Aleksander Solzhenitsyn, one of those who had to experience the brutality of real left-wing violence in the Soviet gulags, said it best: “If only it were all so simple! If only there were evil people somewhere insidiously committing evil deeds, and it were necessary only to separate them from the rest of us and destroy them. But the line dividing good and evil cuts through the heart of every human being. And who is willing to destroy a piece of his own heart?”

We are all capable of evil. A good belief system can often guide us further from this capacity, but as we’ve all seen countless times, as our heroes are revealed to be monsters, there is no short supply of moral failures and hypocrites in even the wisest moral traditions.
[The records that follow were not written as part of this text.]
palladium selenite in P2_1/m; r2SCAN+rVV10; mean on-site force constant Φ_ii of Pd: 342 N/m; mean on-site force constant Φ_ii of Se: 473 N/m; mean on-site force constant Φ_ii of O: 247 N/m
ordered In0.125Ga0.875N in Cm, free carriers (electrons); HSE06 with spin–orbit coupling; thermopower at 300 K for a doping level of 1e+18 cm⁻³: -280 μV K⁻¹; thermopower at 300 K for a doping level of 1e+19 cm⁻³: -111 μV K⁻¹; thermopower at 300 K for a doping level of 1e+20 cm⁻³: -29 μV K⁻¹
BaO6 in C2/c; r2SCAN; percent change in lattice parameter a per 1% change in volume: 0.29; percentage b-axis strain at 1% volumetric strain: 0.64; linear strain along c (%) per 1% increase in volume: 0.07
wurtzite-derived manganese germanium nitride, at 600 K; r2SCAN; phonon thermal conductivity: 18 W/m-K; lattice thermal conductivity κ_pure of isotopically pure material: 19 W/m-K; κ_L at 100 nm grain size: 9.1 W/m-K; lattice heat diffusivity: 5.8 mm²/s; C_V: 3.18 MJ/(m³ K); anharmonic linewidth/frequency (heat-capacity-weighted, %): 1.6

Simulation summary

amorphous InGaZnO4, In atom (bonded to 5 O; 3.31 Å from the defect) at an O vacancy holding two H (charge +2; as one H on metal and a hydroxyl; the missing O was bonded to 1 Ga and 3 Zn; nearest metals Zn at 1.8 Å, Zn at 1.9 Å, Zn at 2.7 Å, Ga at 3.1 Å and In at 3.4 Å)
functional: r²SCAN
remark: such values missed their lab check, which had only other elements; a learned potential made the glass; the sign means little, as η is near 1
¹¹⁵In quadrupolar coupling constant C_Q: 98 MHz
electric-field-gradient (EFG) asymmetry η: 0.90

The binary option of “right wing” and “left wing” can blind us to this. Personality psychologists have long known that those who prioritize the security and reliability found in institutions will be more likely to support the “right,” and those that are more open to change will support the “left.” But it’s obviously simplistic to think that a society should never change its institutions and traditions, or conversely, that they should always be throwing them into chaos.

Some institutions should be torn down (like slavery), others need tweaking, and others should be defended at all costs. Historically, the “far right” (like fascists, monarchists, and theocrats) has been willing to commit acts of violence to defend the institutions, “right or wrong,” which is close-minded and a net-negative for society. But the “far left” has often been willing to tear down these institutions (think of efforts to abolish the police, abolish ICE, abolish the gender binary), without considering if those might be societal load-bearing structures.

There are countless examples of when this leveling spirit, as Edmund Burke called it, caused just as much, and often much more, violence as that caused by reactionary protection of institutions from the right. If you doubt that, read up on the horrors of the French and Russian revolutions and their aftermath.

So, if after every tragedy you find yourself immediately confirming all your prior assumptions that the other guy is the source of all evil, even if the facts have not yet come to that conclusion, maybe take a moment of self-reflection. While you’re undoubtedly correct that there is evil in your enemy, there is some buried in you as well.